• [Exercise instructions]
Use the message on nasal fricatives below to answer these questions.
(a) To which list is the message addressed in the "To:" line?
(b) In the quoted passage, what kind of specialist is the colleague said to be?
(c) Which two languages are named as restricting nasalisation to a single vowel?

• [Selected text]
= Beginning of Section =

Caoimhin O'Donnel:

Elizabeth J. Pyatt ejp10 at psu.edu
Wed Mar 23 17:39:28 UTC 2005


From: Caoimhin O Donnaile <caoimhin at smo.uhi.ac.uk>
To: The Celtic Linguistics List <CELTLING at LISTSERV.LINGUISTLIST.ORG>
Subject: Re: Andrew Carnie: Nasal Fricatives


>  I was sitting in a preliminary exam defense last week, when my
>  colleague, a phonetician asserted "It is impossible to produce a nasal
...snip...
>  or bilabial fricative (and NOT a nasalized bilabial approximant,
>  which would be the broad version).

In Scottish Gaelic (So I read, anyway - I am no expert),
nasalisation normally extends over a word segment, rather than being
restricted to a single vowel like in French and Polish.  I don't know
whether that makes any difference.

= End of Section =

• [Stored data]

= Beginning of Section =

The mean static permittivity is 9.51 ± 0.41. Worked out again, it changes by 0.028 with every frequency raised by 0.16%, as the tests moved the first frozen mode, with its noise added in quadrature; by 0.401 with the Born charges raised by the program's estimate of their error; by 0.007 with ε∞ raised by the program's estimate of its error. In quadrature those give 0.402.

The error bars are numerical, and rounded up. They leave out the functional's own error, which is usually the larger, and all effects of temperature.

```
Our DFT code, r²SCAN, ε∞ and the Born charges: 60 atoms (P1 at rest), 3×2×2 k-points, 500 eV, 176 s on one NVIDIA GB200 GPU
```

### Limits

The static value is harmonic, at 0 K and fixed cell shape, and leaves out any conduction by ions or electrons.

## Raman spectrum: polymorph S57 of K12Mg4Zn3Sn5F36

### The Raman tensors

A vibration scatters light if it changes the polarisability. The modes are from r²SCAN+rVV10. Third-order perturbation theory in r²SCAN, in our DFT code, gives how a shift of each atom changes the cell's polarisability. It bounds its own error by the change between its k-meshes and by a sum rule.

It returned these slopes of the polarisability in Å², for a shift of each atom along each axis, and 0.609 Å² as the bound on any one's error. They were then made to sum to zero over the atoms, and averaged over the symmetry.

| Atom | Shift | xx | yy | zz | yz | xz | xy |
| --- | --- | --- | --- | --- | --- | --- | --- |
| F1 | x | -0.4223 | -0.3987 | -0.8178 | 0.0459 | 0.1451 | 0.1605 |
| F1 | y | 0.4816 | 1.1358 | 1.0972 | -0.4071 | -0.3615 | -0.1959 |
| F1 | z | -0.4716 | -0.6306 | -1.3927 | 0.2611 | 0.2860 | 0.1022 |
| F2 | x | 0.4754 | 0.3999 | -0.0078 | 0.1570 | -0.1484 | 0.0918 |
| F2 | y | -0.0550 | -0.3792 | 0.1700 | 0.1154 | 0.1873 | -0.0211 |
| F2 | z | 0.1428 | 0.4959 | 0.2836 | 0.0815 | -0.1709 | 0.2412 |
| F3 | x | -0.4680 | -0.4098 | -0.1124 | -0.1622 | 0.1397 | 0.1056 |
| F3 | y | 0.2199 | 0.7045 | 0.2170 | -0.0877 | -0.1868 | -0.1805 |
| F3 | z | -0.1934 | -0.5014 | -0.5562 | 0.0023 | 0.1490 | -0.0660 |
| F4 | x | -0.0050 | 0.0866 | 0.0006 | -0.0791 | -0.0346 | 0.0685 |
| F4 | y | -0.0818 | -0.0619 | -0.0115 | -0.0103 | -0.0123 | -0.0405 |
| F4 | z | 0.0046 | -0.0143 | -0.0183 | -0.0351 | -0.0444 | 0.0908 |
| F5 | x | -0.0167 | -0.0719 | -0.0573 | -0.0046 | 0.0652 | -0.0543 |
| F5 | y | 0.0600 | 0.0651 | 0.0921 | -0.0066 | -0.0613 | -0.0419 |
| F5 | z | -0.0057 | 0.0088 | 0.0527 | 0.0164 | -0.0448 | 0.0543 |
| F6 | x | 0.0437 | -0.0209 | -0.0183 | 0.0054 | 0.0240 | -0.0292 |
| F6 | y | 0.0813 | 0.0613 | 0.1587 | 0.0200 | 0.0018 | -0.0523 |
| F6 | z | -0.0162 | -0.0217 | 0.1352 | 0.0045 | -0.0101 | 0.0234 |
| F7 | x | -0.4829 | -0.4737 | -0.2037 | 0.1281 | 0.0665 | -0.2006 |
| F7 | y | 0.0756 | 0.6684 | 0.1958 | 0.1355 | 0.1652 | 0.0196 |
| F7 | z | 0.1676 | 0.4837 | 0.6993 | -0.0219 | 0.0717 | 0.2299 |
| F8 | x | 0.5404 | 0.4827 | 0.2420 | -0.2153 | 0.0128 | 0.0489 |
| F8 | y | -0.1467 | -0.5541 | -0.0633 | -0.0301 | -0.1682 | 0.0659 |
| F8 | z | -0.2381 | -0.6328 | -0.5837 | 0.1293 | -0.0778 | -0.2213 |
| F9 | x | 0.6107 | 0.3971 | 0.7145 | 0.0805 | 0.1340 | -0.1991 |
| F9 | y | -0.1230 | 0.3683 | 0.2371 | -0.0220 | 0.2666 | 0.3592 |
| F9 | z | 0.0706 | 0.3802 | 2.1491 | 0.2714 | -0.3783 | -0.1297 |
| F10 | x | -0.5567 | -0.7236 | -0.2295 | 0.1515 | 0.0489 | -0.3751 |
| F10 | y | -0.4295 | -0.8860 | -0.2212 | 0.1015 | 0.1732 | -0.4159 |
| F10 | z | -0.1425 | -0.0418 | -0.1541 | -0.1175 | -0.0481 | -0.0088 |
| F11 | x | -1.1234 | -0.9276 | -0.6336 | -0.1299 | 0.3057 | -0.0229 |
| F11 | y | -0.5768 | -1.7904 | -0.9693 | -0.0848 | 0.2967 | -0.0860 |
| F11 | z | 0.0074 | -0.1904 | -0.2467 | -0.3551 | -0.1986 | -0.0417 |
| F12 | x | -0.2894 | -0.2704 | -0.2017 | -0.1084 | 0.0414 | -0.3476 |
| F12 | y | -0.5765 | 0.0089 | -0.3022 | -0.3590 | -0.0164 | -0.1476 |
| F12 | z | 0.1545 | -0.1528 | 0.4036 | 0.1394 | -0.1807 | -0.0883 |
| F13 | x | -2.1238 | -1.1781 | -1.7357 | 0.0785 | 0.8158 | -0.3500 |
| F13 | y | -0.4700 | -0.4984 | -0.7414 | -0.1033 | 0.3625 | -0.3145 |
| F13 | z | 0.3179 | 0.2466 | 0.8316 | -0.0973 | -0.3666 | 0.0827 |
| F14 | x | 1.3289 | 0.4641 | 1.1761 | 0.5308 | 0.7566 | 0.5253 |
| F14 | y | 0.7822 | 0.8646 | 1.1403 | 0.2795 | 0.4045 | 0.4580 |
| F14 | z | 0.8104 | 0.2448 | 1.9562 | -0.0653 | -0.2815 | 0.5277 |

= End of Section =

• [Result below]
(a) The Celtic Linguistics List
(b) A phonetician
(c) French and Polish